In short, it foreshadows something when Alderman Pendergast gets tired and proposes to quit. And more indicative, by far, is such a confession coming from a man who is husky and tenacious than would be that style of admission by a "welcher" who is given to squealing before he is hurt. Of this latter breed Alderman Pendergast is not a sample. It is only fair to him to say that he is "nervy" on any reasonable margin, and that his instinct and habit is to play the game as long as he can see anything in it.

But you may have noticed that this sort of pluck is not to be confounded with the foolish temerity that leads men to batter up their heads against stone walls. It is habitually combined with the brand of shrewdness that causes even the most obstinate fighters to know when they have had enough and to realize when they are up against a losing proposition.

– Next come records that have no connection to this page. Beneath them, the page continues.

Lattice="-7.5083 0 5.9505 0 9.862 0 -6.4907 4.931 -5.85" pbc="T T T"
O -7.546 6.938 -4.767
O -7.121 9.854 -4.834
O -7.601 12.741 -4.801
Cu -7.396 6.959 -2.959
Cu -4.574 7.907 -2.964
Cu -7.602 9.894 -3.046
Cu -4.596 11.687 -2.969
Cu -7.524 12.859 -2.956
Cu -4.446 5.071 -2.897
Cu -10.169 11.863 -2.872
O -5.67 3.563 -2.606
O -1.697 6.901 -1.269
O -1.708 2.95 -1.197
O -10.687 4.92 -1.194
O -10.074 7.886 -1.189
O -7.895 9.921 -1.215
O -2.144 9.893 -1.179
O -7.23 6.951 -1.14
O -4.477 7.943 -1.133
O -4.495 11.613 -1.079
O -10.143 11.84 -1.053
O -7.545 12.938 -1.085
O -4.636 5.126 -1.006
Hf -5.604 3.356 -0.502
Hf -11.188 6.546 -0.067
Hf -8.407 8.278 -0.112
Hf -2.724 8.271 -0.116
Hf -2.774 1.622 -0.011
Hf -5.564 6.623 -0.013
Hf -8.433 11.507 0.006
Hf -11.243 13.205 0.018
O -6.563 1.917 0.996
O -3.862 3.165 0.975
O -6.364 4.926 0.952
O -9.365 6.761 1.023
O -9.441 3.122 1.13
O -3.815 6.881 1.147
O -12.189 8.002 1.126
O -6.611 8.108 1.115
O -9.083 9.834 1.118
O -3.397 9.845 1.092
O -12.209 11.673 1.086
Cu -8.422 4.91 1.195
O -11.681 4.993 1.179
Cu -3.307 4.995 1.287
Cu -6.004 9.951 1.264
Cu -11.578 9.848 1.457
Cu -3.799 3.057 2.832
Cu -6.56 4.869 2.832
Cu -6.436 2.048 2.85
Cu -9.34 3.056 2.949
Cu -9.383 6.754 2.872
Cu -3.879 9.835 2.855
Cu -9.466 9.896 2.932
Cu -6.515 8.034 2.957
O -6.945 4.924 4.649
O -6.369 2.02 4.694
O -6.436 7.944 4.778
Hf -7.522 3.305 5.811
Hf -7.534 6.541 5.805

O in place of one Hf atom (Cu20Hf9O31, charge -2), loosely relaxed in r2SCAN:
60
Lattice="-7.5083 0 5.9505 0 9.862 0 -6.4907 4.931 -5.85" pbc="T T T"
O -7.45 12.907 -4.772
O -7.678 6.624 -4.709
O -7.279 10.066 -4.665
Cu -7.018 4.893 -4.493
Cu -4.763 4.915 -3.007
Cu -7.472 6.866 -2.927
Cu -4.398 7.948 -2.907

Alderman Pendergast, we must remember, has been in the Council for seventeen consecutive years. This means that he is no slouch of a politician. It indicates that he keeps his fingers on the pulse of his constituency, so to speak. He is engaged in a business which brings him in touch with the people who send him to the Council, and he must have learned that wage earners and the common run of voters are not going to pay onerous tribute to the corporations -- if they know it -- for the mere sake of politics. In the wards of all the Aldermen in the Lower House who are fighting for the corporations, the people are directly concerned in good service by the Public Utilities at a fair price. You can't convince people who know enough to live in Kansas City, that is is sane or reasonable to sacrifice their own interests to those of the corporations. Groves and Bulger and Woolf and Launder and others seem to think you can. But don't forget that the man who talks about getting tired, knows more politics and can see farther ahead than all of the other corporation allies in the Lower House, and it may be suspected, too, that he had found out that there are other folks whom he sees frequently and talks with "close down" who are "getting tired" also.